In his Letter to bishop of Tver Feodor (1347) Archbishop of Novgorod Vasily Kalika wrote: The place of the holy paradise was found by Novgorodian Moislav and his son Jakob. They were on three boats. One of the boats sunk after long wanderings, the other two were driven by wind for quite a long and brought to a high mountain. And on that mountain they saw the image of Deisis, painted with wonderful azure and decorated beyond measure, as if made not by human hands, but by grace of God. And on that place there was luminous light that cannot be described by human words. There is luminous light in that place, and its firmament is not accessible to people, they can reach only the paradise mountains. (Letter of Archbishop of Novgorod Vasily to Bishop of Tver Feodor, 14th - mid.15th century).
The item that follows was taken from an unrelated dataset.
Formula  Theory  Remark  log10 of the forward rate coefficient in s⁻¹ at 200 °C  log10 of the forward rate coefficient in s⁻¹ at 300 °C  log10 of the forward rate coefficient in s⁻¹ at 400 °C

Similar to the temple veil and iconostasis of the church the paradisial Deisis closed the entrance to the Holy of Holies of paradise: And they ordered one of their companions to ascend the mountain with a mast-ladder to see where this light comes from and who sings with exultant voices; and it came to pass that as soon as he ascended the mountain he flung his arms up and laughing rushed from his companions towards the singing. They were very surprised and sent another one having strictly ordered him to turn back and tell them what was happening on the mountain. But he did the same - he did not return to his friends, but ran from them with great joy. They were filled with fear and started to ponder telling themselves: Even if our death is there we wish to know about the radiance of this place. And they sent the third to the mountain and tied a rope to his leg. He wanted to do the same: he flung his arms up and rushed having forgotten in his joy about the rope on his leg. They pulled him down with the rope, but he turned out to be dead.
His teaching about the way to paradise Archbishop Vasily sets out in the allegorical form, which was traditional for the mystical theology. In his parable about Novgorodian pilgrims Moislav is Moses who brought his people through the sea to Mount Sinai. On the top of the mountain the Lord revealed to Moses the image of temple representing the mystery of creation of the universe and the paradise garden. Jacob is a biblical patriarch who saw in his dream a ladder between the heaven and the earth and who called the place of this vision House of God. Place of the holy paradise is interpreted by the archbishop of Novgorod as the image of an orthodox church (N.K.Goleizovsky, Letter about paradise and Russian-Byzantine relations in the middle of the 14th century, Iskusstvoznanie, 2/01, Moscow, 2001).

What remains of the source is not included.